Your goal
Report how many lines in the entries below have the word "machine" in them, and give no other words.
═════ Input data ═════
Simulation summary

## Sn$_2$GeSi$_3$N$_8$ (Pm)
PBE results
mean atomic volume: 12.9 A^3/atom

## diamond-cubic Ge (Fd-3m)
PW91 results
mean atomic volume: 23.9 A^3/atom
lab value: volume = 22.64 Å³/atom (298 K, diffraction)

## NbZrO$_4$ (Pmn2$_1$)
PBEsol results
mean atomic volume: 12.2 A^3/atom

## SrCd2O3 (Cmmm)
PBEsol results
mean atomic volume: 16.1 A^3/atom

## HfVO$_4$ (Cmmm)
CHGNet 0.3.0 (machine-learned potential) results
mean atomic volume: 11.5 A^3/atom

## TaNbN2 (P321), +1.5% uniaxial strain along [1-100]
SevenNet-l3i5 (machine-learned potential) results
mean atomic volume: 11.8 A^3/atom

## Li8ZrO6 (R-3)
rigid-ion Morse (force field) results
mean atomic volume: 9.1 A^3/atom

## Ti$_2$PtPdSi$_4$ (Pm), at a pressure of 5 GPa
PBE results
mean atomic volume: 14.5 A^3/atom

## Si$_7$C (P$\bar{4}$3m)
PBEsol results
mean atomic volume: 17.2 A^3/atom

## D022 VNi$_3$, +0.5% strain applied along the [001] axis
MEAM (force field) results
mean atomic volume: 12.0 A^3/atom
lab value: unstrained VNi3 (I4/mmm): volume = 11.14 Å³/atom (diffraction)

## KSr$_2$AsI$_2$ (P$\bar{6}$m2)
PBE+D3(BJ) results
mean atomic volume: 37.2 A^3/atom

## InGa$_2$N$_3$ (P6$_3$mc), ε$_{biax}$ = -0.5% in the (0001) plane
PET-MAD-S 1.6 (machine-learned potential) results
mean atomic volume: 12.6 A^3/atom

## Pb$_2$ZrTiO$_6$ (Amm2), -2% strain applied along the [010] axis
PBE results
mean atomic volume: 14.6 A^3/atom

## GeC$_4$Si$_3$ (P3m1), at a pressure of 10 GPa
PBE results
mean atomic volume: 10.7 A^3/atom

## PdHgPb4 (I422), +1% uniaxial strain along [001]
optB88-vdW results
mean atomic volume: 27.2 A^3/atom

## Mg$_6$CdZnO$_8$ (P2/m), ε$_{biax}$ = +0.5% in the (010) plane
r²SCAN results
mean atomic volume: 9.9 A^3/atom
═════
Expected answer
3